How do products come to have essence? Research shows that the essence of your product is, well, you: your personality and values, your intentions for the product, the original design, and even the original manufacturing location and process you established for the product. All of these decisions — made by a real, thinking, feeling human being — form the foundation for beliefs about that product’s essence, and therefore its authenticity.

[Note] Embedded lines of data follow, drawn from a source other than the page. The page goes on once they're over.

DFT results

Formula; Symmetry; System; Functional; Remark; Result; lab value
Hf₄S₇Se; R3m; -; PET-OMAD-S (machine-learned potential); -; c44 26.44 GPa; -
Ga₂PAs; P4̄m2; on the lattice of In2PAs; DFT (PBEsol); doubtful; "c44 36.25 GPa; VRH Poisson's ratio 0.047; polycrystalline P-wave velocity 4.196 km s⁻¹; speed of sound (shear waves, polycrystal) 2.893 km s⁻¹; Θ_D (elastic) 313.8 K"; -
Mo; Im-3m; -; WC; -; "c44 105.1 GPa; VRH Poisson's ratio 0.305; polycrystalline P-wave velocity 6.558 km s⁻¹; speed of sound (shear waves, polycrystal) 3.471 km s⁻¹; Θ_D (elastic) 463.7 K"; C44 110 GPa (bcc, single crystal, 298 K), Poisson's ratio 0.32 (isotropic), longitudinal speed of sound 6475 m/s (293 K), transverse speed of sound 3510 m/s, Debye temperature 380 K (approximate value)
1T-HfS2; P-3m1; -; SevenNet-l3i5+D3(BJ) (machine-learned potential); -; "c44 16.31 GPa; VRH Poisson's ratio 0.236"; -
lithium aluminum disulfide; R3̄m; -; PET-OMat-S (machine-learned potential); -; "c44 29.28 GPa; VRH Poisson's ratio 0.220; polycrystalline P-wave velocity 6.978 km s⁻¹; speed of sound (shear waves, polycrystal) 4.180 km s⁻¹; Θ_D (elastic) 546.2 K"; -
TiCrC₂; P4/mmm; -; DFT (LDA); "not the ground state; doubtful"; "c44 190.2 GPa; VRH Poisson's ratio 0.237; polycrystalline P-wave velocity 10.05 km s⁻¹; speed of sound (shear waves, polycrystal) 5.898 km s⁻¹; Θ_D (elastic) 943.8 K"; -
AlIn₃O₆; R3; -; SevenNet-0 (machine-learned potential); -; "c44 59.82 GPa; VRH Poisson's ratio 0.323; polycrystalline P-wave velocity 6.167 km s⁻¹; speed of sound (shear waves, polycrystal) 3.151 km s⁻¹; Θ_D (elastic) 458.9 K"; -
HfZr₂SiO₈; R3̄m; -; MACE-MPA-0 (machine-learned potential); -; "c44 180.5 GPa; VRH Poisson's ratio 0.356; polycrystalline P-wave velocity 6.956 km s⁻¹; speed of sound (shear waves, polycrystal) 3.289 km s⁻¹; Θ_D (elastic) 504.4 K"; -
LaIn₃Si₂; P6/mmm; -; PET-OMAD-S (machine-learned potential); -; c44 6.30 GPa; -
ZnTiI₆; R3̄; -; PET-MAD-S 1.6 (machine-learned potential); -; "c44 11.71 GPa; VRH Poisson's ratio 0.278; polycrystalline P-wave velocity 2.788 km s⁻¹; speed of sound (shear waves, polycrystal) 1.547 km s⁻¹; Θ_D (elastic) 158.7 K"; -
Hg3S2Te; P3m1; -; DFT (r2SCAN); -; "c44 10.46 GPa; VRH Poisson's ratio 0.380; polycrystalline P-wave velocity 2.973 km s⁻¹; speed of sound (shear waves, polycrystal) 1.307 km s⁻¹; Θ_D (elastic) 142.9 K"; -
titanium orthosilicate; P3̄m1; -; MACE-MPA-0 (machine-learned potential); -; "c44 18.07 GPa; VRH Poisson's ratio 0.386; polycrystalline P-wave velocity 8.817 km s⁻¹; speed of sound (shear waves, polycrystal) 3.800 km s⁻¹; Θ_D (elastic) 466.4 K"; -
MnFe3; R-3m; -; MEAM (force field); -; "c44 66.72 GPa; VRH Poisson's ratio 0.291; polycrystalline P-wave velocity 5.910 km s⁻¹; speed of sound (shear waves, polycrystal) 3.208 km s⁻¹; Θ_D (elastic) 467.1 K"; -
Ni₃Sb; Pm3̄m; -; DFT (PBEsol); -; "c44 76.83 GPa; VRH Poisson's ratio 0.336; polycrystalline P-wave velocity 5.365 km s⁻¹; speed of sound (shear waves, polycrystal) 2.666 km s⁻¹; Θ_D (elastic) 384.1 K"; -
CdHg5Te6; P31m; -; DFT (PBEsol); -; "c44 11.38 GPa; VRH Poisson's ratio 0.353; polycrystalline P-wave velocity 2.809 km s⁻¹; speed of sound (shear waves, polycrystal) 1.339 km s⁻¹; Θ_D (elastic) 137.6 K"; -
zinc germanium nitride; R3m; -; PET-MAD-S 1.6 (machine-learned potential); -; c44 78.64 GPa; -
Li2NiFeO4; I-4m2; -; MACE-MPA-0 (machine-learned potential); -; "c44 97.70 GPa; VRH Poisson's ratio 0.235; polycrystalline P-wave velocity 7.032 km s⁻¹; speed of sound (shear waves, polycrystal) 4.140 km s⁻¹; Θ_D (elastic) 651.7 K"; -
LiPb₂ReO₆; Fm3̄m; -; DFT (r2SCAN); -; "c44 57.41 GPa; VRH Poisson's ratio 0.326; polycrystalline P-wave velocity 4.181 km s⁻¹; speed of sound (shear waves, polycrystal) 2.127 km s⁻¹; Θ_D (elastic) 306.4 K"; -
Pb4HgSeTe4; R3m; -; GFN1-xTB (tight binding); -; "c44 83.88 GPa; VRH Poisson's ratio 0.302; polycrystalline P-wave velocity 3.904 km s⁻¹; speed of sound (shear waves, polycrystal) 2.080 km s⁻¹; Θ_D (elastic) 225.9 K"; -
rutile tungsten dioxide; -; -; PET-OMAD-S (machine-learned potential); -; "c44 127.4 GPa; VRH Poisson's ratio 0.296"; -
MgZn₄O₅; R3m; -; MACE-MPA-0+D3(BJ) (machine-learned potential); -; "c44 35.59 GPa; VRH Poisson's ratio 0.361; polycrystalline P-wave velocity 6.170 km s⁻¹; speed of sound (shear waves, polycrystal) 2.876 km s⁻¹; Θ_D (elastic) 419.8 K"; -
InScN2; P3m1; -; SevenNet-l3i5 (machine-learned potential); -; c44 60.24 GPa; -
CeCuSnH; P3̄m1; -; SevenNet-l3i5+D3(BJ) (machine-learned potential); -; "c44 45.00 GPa; VRH Poisson's ratio 0.333; polycrystalline P-wave velocity 4.051 km s⁻¹; speed of sound (shear waves, polycrystal) 2.027 km s⁻¹; Θ_D (elastic) 261.6 K"; -
In6P5As; P3m1; -; GFN1-xTB (tight binding); -; "c44 19.84 GPa; VRH Poisson's ratio 0.344; theoretical Vickers hardness (H_v, empirical model) 3.420 GPa; polycrystalline P-wave velocity 4.489 km s⁻¹; speed of sound (shear waves, polycrystal) 2.187 km s⁻¹; Θ_D (elastic) 244.3 K"; -
MoRu2Al; Fm-3m; -; r2SCAN+rVV10; -; "c44 124.9 GPa; VRH Poisson's ratio 0.332; polycrystalline P-wave velocity 6.453 km s⁻¹; speed of sound (shear waves, polycrystal) 3.236 km s⁻¹; Θ_D (elastic) 449.0 K"; -
Sc₂CdSnO₆; P6̄m2; -; MACE-MPA-0+D3(BJ) (machine-learned potential); -; c44 43.11 GPa; -
CSi7; P-4m2; -; PET-OMat-S (machine-learned potential); -; "c44 78.88 GPa; VRH Poisson's ratio 0.235; theoretical Vickers hardness (H_v, empirical model) 9.842 GPa; polycrystalline P-wave velocity 8.732 km s⁻¹; speed of sound (shear waves, polycrystal) 5.142 km s⁻¹; Θ_D (elastic) 652.6 K"; -
Pb₂Si₃Ge₅; R3m; -; PET-MAD-S 1.6 (machine-learned potential); -; c44 24.85 GPa; -
MoSeTe; R3m; -; SevenNet-0+D3(BJ) (machine-learned potential); -; "c44 10.87 GPa; VRH Poisson's ratio 0.340"; -
ScCu; Pm3̄m; on the lattice of ScAg; DFT (r2SCAN); -; "c44 31.11 GPa; VRH Poisson's ratio 0.239; polycrystalline P-wave velocity 4.301 km s⁻¹; speed of sound (shear waves, polycrystal) 2.519 km s⁻¹; Θ_D (elastic) 306.9 K"; -
VSi; Fm-3m; -; DFT (r2SCAN); -; "c44 0.90 GPa; VRH Poisson's ratio 0.414"; -
fcc gold; -; -; DFT (r2SCAN); -; "c44 26.19 GPa; VRH Poisson's ratio 0.443; polycrystalline P-wave velocity 3.106 km s⁻¹; speed of sound (shear waves, polycrystal) 0.995 km s⁻¹; Θ_D (elastic) 129.8 K"; C44 42 GPa (cubic, single crystal, 296.5 K), Poisson's ratio 0.424 (fcc (A1)), longitudinal speed of sound 3.24 km/s (approximate), transverse speed of sound 1200 m/s, or 1.2 km/s (293 K, hard drawn), Debye temperature 165 K (fcc)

Consumers want products that reflect your sensibilities, and they define products by who you, the founder, are, and by what you originally intended those products to be. For example, studies have shown that consumers believe owning a product designed by Britney Spears will make the user more similar to Britney Spears, because the product contains her essence. Some research has even shown that lower serial numbers (e.g., 2/1000) are preferred to higher ones (e.g., 992/1000), because consumers believe lower serial numbers are closer to the founder and therefore have more of the founder’s essence.
Further, research shows that consumers will categorize a product based on the founder’s intended use for the product — even if the product is often used for a different purpose. For example, people consider a product originally designed to detect underground gases to be a gas detector, even if the product is more often — and better — used as a kitchen thermometer.

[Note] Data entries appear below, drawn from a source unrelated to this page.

Calculated properties

Task: estimate the HSE06 result for CaCu3Si4O12 (Im-3).
Answer: formation enthalpy -2.14 eV per atom

Q: What does PET-MAD-S 1.6 (machine-learned potential) give for Y2RuIn3 (P63/mmc, #194)?
A: The bulk modulus B_0 is 84 GPa.

Q: What does PET-OMat-S (machine-learned potential) give for Ni2ZnAl2 (P-3m1, #164)?
A: The G_H is 59.16 GPa, the E_Hill is 153.4 GPa, the elastic stiffness c11 is 193.7 GPa, the elastic stiffness c12 is 99.46 GPa, the elastic stiffness c13 is 72.25 GPa and the elastic stiffness c33 is 257.6 GPa.

Q: What does HISS give for a two-dimensional structure of Ga2TeS (C2/m, #12) (1 layer)?
A: The electron effective mass is 0.21 m0.

Task: estimate the HSE06 result for La2AlSi (P21/m, #11).
Answer: near-Fermi-level density of states (DOS, window half-width ≈ 0.2 eV) 0.702 states/eV per atom

Q: What does SCAN give for the point defect Bi_Ba (site 3 of 3) in Ba4Ta2O9 (P63/m, #176) (1 in 8)?
A: The cell spin magnetic moment is 1 μ_B and the highest spin moment of any atom is 0.401 μ_B.

Task: estimate the r²SCAN result for Ni5In3 (Cmmm) (remark: doubtful: the average over energy may be far from the value at the Fermi level itself, and can even change the other way).
Answer: near-Fermi-level density of states (DOS, window half-width ≈ 0.4 eV) 0.555 states/eV per atom

Q: What does PBEsol give for Sc4PS4 (I4/m, #87) (remark: without LO-TO splitting)?
A: The top zone-centre optical mode is 358 cm-1.

Q: What does MACE-MPA-0 (machine-learned potential) give for Sc6CuTe2 (P-62m)?
A: The atomic volume is 22.1 Å³/atom.

Task: estimate the PBEsol result for a (11-20)-oriented film of IrRhNi2Al4 (about 8 Å thick ({110} on the underlying cubic axes), with Co for the outermost Al).
Answer: work function 5.08 eV

Task: estimate the r²SCAN result for the point defect V_Ru⁰ (next to 4 Al, 2 Nb and 2 Ti) in TiNb2Ru6Al3 (I4/mmm, #139) (24-atom cell).
Answer: mean outward relaxation of the nearest neighbours around the defect -0.009 Å and maximum host-atom displacement 0.055 Å

Q: What does PBEsol give for LaRhSiN (P4/nmm)?
A: The elastic stiffness c33 is 315.2 GPa, the elastic stiffness c44 is 75.91 GPa, the Poisson's ratio from the Hill-averaged bulk and shear moduli is 0.295, the polycrystalline longitudinal sound velocity is 5.978 km/s, the polycrystalline shear wave velocity is 3.220 km/s and the Debye temperature derived from elastic moduli is 424.0 K.

Task: estimate the r²SCAN result for the (100) facet of Ir2Ni8Zn (C2/m, #12) (12.2 Å film).
Answer: magnetic moment 0.67 Bohr magnetons per atom

Q: What does HSE06 give for a (100)-oriented film of NiHfAs2 (about 10 Å thick (on the ordered crystal's own axes), with Sb for the outermost As)?
A: The work function is 4.33 eV.

Task: estimate the HSE06 result for the point defect Y_Pd⁰ in YPdGa2 (Cmcm, #63) (32-atom cell).
Answer: near-Fermi-level density of states (DOS, window half-width ≈ 0.4 eV) 0.340 states/eV per atom

Task: estimate the PBEsol result for the (0001) surface of Co3Ni3Cu (P63/m) (10.0 Å film).
Answer: near-Fermi-level density of states (DOS, window half-width ≈ 0.2 eV) 1.224 states/eV per atom, near-E_F spin polarization -74.50 % and highest spin moment of any atom 1.774 μ_B

Q: What does r2SCAN-L give for the point defect V_Sr⁰ (9-fold site) in Sr5Au2Ga (Fmmm, #69) (32-atom cell, from the pure elements) (remark: doubtful: it includes the strain energy of another functional's geometry)?
A: The defect formation enthalpy ΔH_f is 1.28 eV.

Task: estimate the r2SCAN+D3(BJ) result for W substituting for Lu (site 2 of 2) in Lu2SiO5 (P21/c) (1 in 8).
Answer: substitutional energy 8.07 eV

Q: What does r²SCAN give for the (100) facet of Ni2InSn2 (Pmmn, #59) (4.4 Å film)?
A: The average distance from each atom to its closest neighbor is 2.588 Å, the geometric slab thickness excluding atomic radii is 2.489 Å and the minimum distance between any two atoms is 2.567 Å.

Q: What does HSE06 give for Nb8MoRh7 (Cmmm, #65) (far pair)?
A: The near-Fermi-level density of states (DOS, window half-width ≈ 0.4 eV) is 0.624 states/eV per atom.

Q: What does rev-vdW-DF2 give for Sn substituting for Sb in HfNb2Sb (Cmcm) (25% Sn)?
A: The near-Fermi-level density of states (DOS, window half-width ≈ 0.4 eV) is 0.750 states/eV per atom.

Q: What does r²SCAN give for a neutral Pd interstitial in K2PdF6 (P-3m1) (27-atom cell, from the pure elements)?
A: The defect formation enthalpy ΔH_f is 1.99 eV.

Task: estimate the r2SCAN+D3(BJ) result for the point defect V_Ba⁰ in LiBaOH (P4/nmm, #129) (32-atom cell) (remark: doubtful: the moment doesn't fit the electron count, so bands are partly filled on this k-mesh).
Answer: calculated largest eigenvalue gap in the neighborhood of the Fermi level 3.148 eV and calculated E_LUMO − E_HOMO 0.000 eV

Task: estimate the MS0 result for the point defect Cd_Ag (site 2 of 2) in LiAg2SbSe4 (I-4, #82) (1 in 8) (remark: doubtful).
Answer: cell spin magnetic moment 0.337 μ_B and highest spin moment of any atom 0.021 μ_B

Q: What does r2SCAN+rVV10 give for the point defect Pb_Ag in silver iron disulfide (I-42d, #122) (1 in 16) (remark: doubtful)?
A: The cell spin magnetic moment is 0.499 μ_B and the highest spin moment of any atom is 3.456 μ_B.

Task: estimate the HSE06 result for the (11-20) facet of Ga2Al3P5 (R3m, #160) (3.9 Å film).
Answer: CBM depth below vacuum 3.49 eV

Task: estimate the r2SCAN+SOC result for the point defect Pd_Ag in hcp metallic silver (P63/mmc, #194) (1 in 36) (remark: doubtful).
Answer: substitutional energy -0.22 eV

Task: estimate the HSE06 result for the (11-20) facet of Sc4Pt2AgZn (R-3m, #166) (9.3 Å film).
Answer: work function 3.73 eV

Task: estimate the r²SCAN result for Pt3AgCu8 (C2/m, #12).
Answer: minimum distance between any two atoms 2.556 Å

Q: What does HSE06 give for Ti3NbN (Pm-3m, #221)?
A: The near-Fermi-level density of states (DOS, window half-width ≈ 0.4 eV) is 0.456 states/eV per atom.

Task: estimate the HSE06 result for the (100) facet of K2NaSbO4 (I-4, #82) (6.1 Å film).
Answer: CBM depth below vacuum 2.45 eV

Q: What does r²SCAN give for the (100) facet of Ir2CoNi (I-4m2, #119) (7.2 Å film)?
A: The near-Fermi-level density of states (DOS, window half-width ≈ 0.2 eV) is 1.038 states/eV per atom, the near-E_F spin polarization is -26.52 % and the highest spin moment of any atom is 2.123 μ_B.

So how can we leverage the “you” in your product story to build your brand’s authenticity? It does not matter if you’re widely recognizable like Blake Mycoskie, or if you’re just known to the clients you serve. Anything that emphasizes a connection between the product as it is offered today and you — or at least, your original conception of the product — will help amplify perceptions of essence, and therefore make your product more authentic.
For instance, you could emphasize that the product was made in an original manufacturing location. Studies have shown that products manufactured at an original location are perceived to have more of the creator’s essence, and are more valued, than products made at newer locations.
You could also emphasize that the product is made according to your original design. Past studies found that consumers see more of a founder’s essence in products that the founder designed. Likewise, you could emphasize that the product was made using your original manufacturing process: My research has shown that the original process, regardless of manufacturing location or design, increases perceptions of essence and authenticity.
Consider Ghirardelli chocolates. The ideal way to ensure consumers see Ghirardelli chocolates as authentic would be if Domenico Ghirardelli himself made the product with his own hands. However, he died in 1894, so chocolate aficionados must look elsewhere to measure the authenticity of their experience.
We asked consumers to judge which was more authentic: Ghirardelli chocolate made using Domenico’s original process at a new manufacturing location, or made using a new process but at the original manufacturing location. Consumers preferred process — they thought that a chocolate bar made using Ghirardelli’s original process was more authentic than a bar made using a new process. We concluded that a founder’s original process is a codification of the founder’s essence, connecting the product to the founder even long after the founder is gone.
In short, when developing your product’s story, don’t forget to add a good dose of you. Make sure people understand the moments in your life that led to your company concept, and what your original intentions were for the products you set out to create. That will form the basis for how people conceptualize the authenticity of your product. You are what makes your product unique.